### Your task
According to the press release on efforts to get Afghans aboard flights, what position does Brianna Auffray hold at CAIR Washington?

### Passage provided
::::::::
Local Civil Rights Organization Struggles to Get Afghans Aboard Flights as Violence Escalates, Deadline Looms

(SEATTLE, WA, 8/25/21) — CAIR Washington, the Washington state Chapter of the Council on American-Islamic Relations (CAIR), is joining humanitarian and civil rights advocates across the country demanding that President Biden make good on his promise to evacuate all eligible* persons before withdrawing U.S. troops. The Seattle-based Muslim civil rights organization has received hundreds of requests for help in the last week from Americans with families in Afghanistan, people in Afghanistan with Washington ties, and others who are scared that they or their families will be left behind.

“It’s been absolutely overwhelming and deeply disheartening,” said Brianna Auffray, Legal and Policy Manager at CAIR Washington. “Out of the hundreds of people we’re actively working with, we’ve only been able to get one family aboard a flight.”
::::::::
### Given information
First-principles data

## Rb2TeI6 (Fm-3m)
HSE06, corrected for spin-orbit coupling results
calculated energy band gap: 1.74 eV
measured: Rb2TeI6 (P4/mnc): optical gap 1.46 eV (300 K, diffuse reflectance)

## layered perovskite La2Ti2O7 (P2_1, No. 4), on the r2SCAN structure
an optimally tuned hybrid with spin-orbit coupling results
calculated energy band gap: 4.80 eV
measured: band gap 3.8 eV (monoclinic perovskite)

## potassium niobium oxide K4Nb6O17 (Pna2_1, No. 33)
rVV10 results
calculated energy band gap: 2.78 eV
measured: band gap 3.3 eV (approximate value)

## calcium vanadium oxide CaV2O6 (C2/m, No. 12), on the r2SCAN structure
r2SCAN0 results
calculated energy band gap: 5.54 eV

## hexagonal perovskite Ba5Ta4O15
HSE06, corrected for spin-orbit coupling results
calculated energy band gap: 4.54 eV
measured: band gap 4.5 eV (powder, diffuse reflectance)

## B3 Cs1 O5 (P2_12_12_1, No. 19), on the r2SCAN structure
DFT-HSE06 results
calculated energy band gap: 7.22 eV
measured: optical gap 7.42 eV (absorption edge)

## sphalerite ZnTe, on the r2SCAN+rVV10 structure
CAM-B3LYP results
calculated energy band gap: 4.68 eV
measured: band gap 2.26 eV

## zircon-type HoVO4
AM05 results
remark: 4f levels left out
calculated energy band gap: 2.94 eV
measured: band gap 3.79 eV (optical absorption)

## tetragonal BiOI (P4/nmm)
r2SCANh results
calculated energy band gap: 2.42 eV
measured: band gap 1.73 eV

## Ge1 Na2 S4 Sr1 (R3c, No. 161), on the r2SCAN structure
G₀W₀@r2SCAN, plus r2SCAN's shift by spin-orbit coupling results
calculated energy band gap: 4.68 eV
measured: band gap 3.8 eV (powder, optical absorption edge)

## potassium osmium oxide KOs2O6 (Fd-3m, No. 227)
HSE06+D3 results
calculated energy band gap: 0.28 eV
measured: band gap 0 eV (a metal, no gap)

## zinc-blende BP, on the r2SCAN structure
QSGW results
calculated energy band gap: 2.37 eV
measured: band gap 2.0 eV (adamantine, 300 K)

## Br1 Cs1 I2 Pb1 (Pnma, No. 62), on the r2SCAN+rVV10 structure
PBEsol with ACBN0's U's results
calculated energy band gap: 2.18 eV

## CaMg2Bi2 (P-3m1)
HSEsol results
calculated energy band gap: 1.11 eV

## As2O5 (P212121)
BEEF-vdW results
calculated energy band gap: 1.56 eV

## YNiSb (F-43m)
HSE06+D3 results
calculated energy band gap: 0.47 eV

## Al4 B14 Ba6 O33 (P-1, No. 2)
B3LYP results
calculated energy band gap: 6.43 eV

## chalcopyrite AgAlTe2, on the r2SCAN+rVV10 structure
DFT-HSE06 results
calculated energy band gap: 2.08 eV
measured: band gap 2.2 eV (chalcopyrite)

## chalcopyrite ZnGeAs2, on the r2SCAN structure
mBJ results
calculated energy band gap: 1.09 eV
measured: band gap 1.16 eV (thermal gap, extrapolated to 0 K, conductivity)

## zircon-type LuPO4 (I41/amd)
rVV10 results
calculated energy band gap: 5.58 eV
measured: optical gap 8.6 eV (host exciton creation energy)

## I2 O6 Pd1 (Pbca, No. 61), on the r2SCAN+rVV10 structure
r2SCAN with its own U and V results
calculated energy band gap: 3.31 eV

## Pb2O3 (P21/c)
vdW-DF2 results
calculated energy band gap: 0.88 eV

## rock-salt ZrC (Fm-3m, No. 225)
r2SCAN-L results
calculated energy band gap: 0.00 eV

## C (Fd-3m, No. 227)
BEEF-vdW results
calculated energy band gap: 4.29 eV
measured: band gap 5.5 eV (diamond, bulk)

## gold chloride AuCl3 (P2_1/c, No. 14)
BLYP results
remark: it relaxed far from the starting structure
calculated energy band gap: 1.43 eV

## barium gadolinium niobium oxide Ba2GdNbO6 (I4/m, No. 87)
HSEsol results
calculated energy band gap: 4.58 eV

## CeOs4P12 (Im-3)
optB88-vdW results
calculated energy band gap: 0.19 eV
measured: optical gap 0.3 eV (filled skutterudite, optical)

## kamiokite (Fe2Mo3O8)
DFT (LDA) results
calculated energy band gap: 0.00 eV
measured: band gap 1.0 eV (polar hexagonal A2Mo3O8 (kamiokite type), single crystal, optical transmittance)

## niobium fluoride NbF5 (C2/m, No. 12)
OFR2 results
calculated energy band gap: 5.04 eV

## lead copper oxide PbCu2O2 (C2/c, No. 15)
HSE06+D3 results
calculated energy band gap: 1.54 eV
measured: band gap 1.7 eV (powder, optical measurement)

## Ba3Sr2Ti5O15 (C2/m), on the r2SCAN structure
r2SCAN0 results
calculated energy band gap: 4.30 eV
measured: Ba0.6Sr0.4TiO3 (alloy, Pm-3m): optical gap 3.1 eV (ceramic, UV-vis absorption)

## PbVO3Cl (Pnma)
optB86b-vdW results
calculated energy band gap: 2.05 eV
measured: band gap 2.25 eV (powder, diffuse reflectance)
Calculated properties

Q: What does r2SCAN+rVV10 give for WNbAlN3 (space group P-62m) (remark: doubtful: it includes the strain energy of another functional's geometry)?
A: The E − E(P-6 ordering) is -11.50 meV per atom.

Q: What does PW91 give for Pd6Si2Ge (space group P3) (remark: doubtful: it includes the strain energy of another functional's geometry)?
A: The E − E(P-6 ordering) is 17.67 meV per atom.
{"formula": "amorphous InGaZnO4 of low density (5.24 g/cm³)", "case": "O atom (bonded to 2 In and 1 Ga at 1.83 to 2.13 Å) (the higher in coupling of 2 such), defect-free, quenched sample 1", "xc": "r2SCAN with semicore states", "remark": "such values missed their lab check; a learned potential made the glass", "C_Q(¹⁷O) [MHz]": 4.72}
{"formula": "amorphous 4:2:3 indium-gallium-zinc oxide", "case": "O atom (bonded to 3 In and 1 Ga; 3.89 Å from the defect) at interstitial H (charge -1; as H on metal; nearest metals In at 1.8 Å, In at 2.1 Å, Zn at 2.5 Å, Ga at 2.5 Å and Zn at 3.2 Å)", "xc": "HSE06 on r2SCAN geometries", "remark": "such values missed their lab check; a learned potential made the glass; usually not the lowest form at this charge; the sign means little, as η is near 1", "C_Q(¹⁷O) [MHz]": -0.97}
::::::::
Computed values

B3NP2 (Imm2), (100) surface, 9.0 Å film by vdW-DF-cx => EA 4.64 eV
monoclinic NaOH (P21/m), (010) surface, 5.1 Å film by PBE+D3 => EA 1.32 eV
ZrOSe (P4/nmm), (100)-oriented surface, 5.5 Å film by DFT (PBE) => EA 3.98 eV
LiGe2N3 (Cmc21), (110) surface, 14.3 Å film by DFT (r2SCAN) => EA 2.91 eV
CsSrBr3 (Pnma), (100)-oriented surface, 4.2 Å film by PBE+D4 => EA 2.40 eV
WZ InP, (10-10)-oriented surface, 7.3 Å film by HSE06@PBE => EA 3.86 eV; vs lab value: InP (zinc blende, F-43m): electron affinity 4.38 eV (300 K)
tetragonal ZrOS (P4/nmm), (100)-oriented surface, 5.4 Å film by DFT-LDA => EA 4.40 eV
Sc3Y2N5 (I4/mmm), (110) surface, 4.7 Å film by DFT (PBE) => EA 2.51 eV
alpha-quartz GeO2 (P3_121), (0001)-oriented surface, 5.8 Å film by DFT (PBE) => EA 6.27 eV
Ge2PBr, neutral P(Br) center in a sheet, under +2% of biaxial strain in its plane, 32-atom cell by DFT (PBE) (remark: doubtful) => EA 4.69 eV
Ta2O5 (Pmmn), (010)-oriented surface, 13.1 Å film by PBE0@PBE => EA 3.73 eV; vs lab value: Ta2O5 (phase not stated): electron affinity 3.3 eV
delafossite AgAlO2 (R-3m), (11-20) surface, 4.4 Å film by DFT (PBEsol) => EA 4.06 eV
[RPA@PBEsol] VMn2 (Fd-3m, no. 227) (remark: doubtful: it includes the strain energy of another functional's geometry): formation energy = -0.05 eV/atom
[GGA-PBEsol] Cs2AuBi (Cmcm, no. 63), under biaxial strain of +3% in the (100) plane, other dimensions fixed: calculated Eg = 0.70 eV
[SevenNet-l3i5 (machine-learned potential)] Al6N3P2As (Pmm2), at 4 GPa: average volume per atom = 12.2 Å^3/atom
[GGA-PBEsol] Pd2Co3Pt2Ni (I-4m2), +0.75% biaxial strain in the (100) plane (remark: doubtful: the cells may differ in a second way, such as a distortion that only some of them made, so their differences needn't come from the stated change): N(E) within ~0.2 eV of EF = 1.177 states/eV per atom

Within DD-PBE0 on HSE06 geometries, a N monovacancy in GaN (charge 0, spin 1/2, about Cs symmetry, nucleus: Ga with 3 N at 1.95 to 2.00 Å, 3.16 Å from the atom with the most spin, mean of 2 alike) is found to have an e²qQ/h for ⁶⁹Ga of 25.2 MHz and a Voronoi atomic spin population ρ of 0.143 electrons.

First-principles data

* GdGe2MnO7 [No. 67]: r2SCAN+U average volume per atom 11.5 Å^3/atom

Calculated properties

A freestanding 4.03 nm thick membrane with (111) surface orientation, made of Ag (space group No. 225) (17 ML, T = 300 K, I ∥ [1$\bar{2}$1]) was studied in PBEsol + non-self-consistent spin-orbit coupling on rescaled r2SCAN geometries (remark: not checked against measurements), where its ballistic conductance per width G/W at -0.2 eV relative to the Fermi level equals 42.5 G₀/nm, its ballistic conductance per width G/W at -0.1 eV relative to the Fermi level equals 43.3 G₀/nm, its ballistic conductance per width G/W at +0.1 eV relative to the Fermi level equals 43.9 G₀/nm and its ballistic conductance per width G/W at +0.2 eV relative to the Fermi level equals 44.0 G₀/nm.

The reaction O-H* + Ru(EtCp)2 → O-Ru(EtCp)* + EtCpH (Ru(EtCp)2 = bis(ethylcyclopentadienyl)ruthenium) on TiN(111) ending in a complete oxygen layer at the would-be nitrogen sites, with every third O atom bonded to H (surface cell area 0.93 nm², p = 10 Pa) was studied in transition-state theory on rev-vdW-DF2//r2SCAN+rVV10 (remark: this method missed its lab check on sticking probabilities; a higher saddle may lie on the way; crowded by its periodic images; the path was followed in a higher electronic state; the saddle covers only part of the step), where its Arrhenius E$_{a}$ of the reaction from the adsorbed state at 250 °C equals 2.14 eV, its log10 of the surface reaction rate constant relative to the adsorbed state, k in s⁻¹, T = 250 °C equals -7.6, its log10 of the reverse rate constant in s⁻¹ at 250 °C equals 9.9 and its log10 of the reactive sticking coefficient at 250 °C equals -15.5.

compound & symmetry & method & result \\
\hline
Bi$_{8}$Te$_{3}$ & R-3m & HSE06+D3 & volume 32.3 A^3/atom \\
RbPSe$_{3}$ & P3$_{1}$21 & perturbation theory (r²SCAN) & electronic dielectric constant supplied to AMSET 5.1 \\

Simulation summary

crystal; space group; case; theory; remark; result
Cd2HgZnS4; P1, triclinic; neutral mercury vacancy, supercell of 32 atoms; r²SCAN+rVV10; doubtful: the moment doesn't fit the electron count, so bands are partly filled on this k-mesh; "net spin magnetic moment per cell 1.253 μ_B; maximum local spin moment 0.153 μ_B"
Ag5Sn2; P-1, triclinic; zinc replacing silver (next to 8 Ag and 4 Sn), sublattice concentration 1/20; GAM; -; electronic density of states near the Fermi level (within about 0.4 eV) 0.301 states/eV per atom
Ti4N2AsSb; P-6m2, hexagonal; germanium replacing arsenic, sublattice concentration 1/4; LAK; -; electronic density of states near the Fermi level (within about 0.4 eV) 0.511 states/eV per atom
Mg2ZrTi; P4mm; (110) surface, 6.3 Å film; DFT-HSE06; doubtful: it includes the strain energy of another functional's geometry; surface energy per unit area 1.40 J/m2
::::::::
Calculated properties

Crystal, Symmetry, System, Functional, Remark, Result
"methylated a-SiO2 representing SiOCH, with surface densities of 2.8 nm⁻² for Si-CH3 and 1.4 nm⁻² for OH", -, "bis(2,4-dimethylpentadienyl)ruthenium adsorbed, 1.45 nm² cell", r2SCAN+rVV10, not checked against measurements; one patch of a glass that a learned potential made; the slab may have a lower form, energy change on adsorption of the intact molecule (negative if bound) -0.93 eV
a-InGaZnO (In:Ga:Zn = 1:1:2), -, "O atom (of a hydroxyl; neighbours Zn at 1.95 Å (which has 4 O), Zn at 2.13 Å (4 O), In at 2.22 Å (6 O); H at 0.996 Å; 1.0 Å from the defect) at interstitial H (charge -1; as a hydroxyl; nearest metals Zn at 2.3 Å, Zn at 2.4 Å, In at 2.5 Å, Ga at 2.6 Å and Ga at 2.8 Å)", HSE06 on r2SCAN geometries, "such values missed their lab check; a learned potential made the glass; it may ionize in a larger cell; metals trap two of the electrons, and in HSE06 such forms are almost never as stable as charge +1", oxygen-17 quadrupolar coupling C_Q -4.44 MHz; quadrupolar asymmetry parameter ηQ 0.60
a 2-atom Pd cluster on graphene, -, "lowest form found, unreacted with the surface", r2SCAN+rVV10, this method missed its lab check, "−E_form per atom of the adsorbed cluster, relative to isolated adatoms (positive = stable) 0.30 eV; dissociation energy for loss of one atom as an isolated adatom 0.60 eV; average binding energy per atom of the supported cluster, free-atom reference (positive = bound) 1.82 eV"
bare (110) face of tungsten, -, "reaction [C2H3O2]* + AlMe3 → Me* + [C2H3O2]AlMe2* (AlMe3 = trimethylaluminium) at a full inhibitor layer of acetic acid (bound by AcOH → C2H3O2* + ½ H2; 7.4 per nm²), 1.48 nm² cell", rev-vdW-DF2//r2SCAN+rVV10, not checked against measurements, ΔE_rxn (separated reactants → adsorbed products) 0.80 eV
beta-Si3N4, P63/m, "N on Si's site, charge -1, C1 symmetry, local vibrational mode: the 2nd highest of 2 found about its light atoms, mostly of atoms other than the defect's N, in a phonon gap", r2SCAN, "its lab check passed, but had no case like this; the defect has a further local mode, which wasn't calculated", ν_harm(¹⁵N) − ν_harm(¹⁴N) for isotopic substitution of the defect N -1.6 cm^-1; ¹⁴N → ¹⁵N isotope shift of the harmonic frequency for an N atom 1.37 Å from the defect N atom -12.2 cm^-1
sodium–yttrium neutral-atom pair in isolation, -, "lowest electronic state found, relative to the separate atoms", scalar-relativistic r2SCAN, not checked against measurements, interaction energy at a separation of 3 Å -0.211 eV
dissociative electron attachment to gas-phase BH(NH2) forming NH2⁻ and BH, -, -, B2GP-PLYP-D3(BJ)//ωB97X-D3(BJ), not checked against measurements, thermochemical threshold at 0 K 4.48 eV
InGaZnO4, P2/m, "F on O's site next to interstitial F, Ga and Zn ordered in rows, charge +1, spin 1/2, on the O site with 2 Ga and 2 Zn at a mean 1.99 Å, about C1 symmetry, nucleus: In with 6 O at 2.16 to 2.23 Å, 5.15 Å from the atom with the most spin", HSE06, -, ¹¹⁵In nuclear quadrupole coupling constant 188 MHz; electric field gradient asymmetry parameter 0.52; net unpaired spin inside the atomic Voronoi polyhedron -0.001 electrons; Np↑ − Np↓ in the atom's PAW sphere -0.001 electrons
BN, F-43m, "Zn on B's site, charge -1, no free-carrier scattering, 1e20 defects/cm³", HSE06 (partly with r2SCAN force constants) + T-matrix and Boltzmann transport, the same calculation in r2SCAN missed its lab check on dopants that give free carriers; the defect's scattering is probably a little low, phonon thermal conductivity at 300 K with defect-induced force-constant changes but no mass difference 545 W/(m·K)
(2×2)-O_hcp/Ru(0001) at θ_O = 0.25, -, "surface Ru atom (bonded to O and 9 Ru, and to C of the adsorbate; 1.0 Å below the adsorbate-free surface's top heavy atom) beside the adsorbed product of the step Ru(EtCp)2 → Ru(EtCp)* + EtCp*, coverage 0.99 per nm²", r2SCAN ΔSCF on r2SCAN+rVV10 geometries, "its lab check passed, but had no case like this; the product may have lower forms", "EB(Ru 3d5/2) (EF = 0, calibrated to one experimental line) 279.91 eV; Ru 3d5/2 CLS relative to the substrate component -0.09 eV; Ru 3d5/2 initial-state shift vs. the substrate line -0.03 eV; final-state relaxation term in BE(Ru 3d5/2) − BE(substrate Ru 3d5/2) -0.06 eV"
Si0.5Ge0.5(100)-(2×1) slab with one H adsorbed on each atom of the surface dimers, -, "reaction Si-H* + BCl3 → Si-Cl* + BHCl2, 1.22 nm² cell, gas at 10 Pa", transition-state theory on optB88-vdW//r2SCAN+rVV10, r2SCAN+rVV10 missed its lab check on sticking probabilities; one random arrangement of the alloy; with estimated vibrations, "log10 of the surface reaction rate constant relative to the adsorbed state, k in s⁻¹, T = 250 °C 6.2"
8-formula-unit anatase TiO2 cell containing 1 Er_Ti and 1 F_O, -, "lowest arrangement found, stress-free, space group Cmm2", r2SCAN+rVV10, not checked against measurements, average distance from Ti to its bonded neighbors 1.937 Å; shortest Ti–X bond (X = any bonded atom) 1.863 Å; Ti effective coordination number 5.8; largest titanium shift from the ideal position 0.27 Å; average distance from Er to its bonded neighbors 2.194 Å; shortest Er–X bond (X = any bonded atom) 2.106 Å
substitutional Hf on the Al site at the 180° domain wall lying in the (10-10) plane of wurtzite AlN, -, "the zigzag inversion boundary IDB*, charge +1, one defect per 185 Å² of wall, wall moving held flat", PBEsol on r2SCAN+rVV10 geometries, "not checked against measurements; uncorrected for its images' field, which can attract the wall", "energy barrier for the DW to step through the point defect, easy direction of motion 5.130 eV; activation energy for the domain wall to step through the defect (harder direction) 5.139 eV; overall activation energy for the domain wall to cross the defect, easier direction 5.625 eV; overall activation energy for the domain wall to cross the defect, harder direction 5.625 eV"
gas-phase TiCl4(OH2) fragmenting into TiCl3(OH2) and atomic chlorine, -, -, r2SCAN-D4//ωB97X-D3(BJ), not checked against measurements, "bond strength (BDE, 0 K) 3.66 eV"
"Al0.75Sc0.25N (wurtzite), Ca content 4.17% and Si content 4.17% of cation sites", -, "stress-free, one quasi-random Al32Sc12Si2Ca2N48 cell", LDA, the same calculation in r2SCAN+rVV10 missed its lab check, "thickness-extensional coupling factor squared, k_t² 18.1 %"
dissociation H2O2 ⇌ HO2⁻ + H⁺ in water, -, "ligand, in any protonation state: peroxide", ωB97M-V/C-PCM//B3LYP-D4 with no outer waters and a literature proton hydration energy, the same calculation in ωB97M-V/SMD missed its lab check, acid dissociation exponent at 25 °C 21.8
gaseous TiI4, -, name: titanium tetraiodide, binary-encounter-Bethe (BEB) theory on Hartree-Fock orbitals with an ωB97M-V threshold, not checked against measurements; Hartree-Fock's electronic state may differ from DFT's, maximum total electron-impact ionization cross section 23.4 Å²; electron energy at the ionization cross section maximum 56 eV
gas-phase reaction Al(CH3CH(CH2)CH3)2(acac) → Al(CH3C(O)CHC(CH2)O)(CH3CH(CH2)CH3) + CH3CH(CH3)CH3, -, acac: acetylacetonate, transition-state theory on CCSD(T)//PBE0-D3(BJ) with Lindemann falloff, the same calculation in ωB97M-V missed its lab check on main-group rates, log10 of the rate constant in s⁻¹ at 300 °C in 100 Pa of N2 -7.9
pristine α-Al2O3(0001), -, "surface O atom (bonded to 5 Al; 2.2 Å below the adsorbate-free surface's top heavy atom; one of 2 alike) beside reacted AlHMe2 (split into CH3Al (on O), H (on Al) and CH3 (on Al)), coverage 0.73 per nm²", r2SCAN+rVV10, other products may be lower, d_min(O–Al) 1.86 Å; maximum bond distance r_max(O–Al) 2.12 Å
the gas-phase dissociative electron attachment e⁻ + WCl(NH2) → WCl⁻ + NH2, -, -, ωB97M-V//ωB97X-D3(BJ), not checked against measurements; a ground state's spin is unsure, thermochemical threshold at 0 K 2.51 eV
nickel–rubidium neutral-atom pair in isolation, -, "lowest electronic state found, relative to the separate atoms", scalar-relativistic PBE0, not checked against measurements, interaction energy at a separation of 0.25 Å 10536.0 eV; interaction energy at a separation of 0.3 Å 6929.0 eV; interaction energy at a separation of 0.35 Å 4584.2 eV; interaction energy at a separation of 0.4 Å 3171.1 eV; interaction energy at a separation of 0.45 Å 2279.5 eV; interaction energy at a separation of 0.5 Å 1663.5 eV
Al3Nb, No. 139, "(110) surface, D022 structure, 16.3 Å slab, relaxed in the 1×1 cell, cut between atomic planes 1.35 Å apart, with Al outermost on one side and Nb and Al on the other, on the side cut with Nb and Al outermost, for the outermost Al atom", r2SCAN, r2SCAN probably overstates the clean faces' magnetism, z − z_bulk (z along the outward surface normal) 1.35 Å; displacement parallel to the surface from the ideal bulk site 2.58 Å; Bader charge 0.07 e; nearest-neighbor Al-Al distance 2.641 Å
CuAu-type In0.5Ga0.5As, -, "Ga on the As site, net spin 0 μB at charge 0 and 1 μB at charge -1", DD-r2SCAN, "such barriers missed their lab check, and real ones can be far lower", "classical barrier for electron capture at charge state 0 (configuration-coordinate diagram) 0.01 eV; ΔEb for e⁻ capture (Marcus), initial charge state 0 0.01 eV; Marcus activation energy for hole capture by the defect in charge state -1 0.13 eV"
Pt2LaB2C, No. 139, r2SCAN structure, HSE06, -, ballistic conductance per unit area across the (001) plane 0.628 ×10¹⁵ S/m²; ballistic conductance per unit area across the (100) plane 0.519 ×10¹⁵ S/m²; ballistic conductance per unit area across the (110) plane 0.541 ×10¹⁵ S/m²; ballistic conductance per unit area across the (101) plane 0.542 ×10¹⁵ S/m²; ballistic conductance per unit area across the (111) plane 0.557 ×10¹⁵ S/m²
::::::::
### Response area
Legal and Policy Manager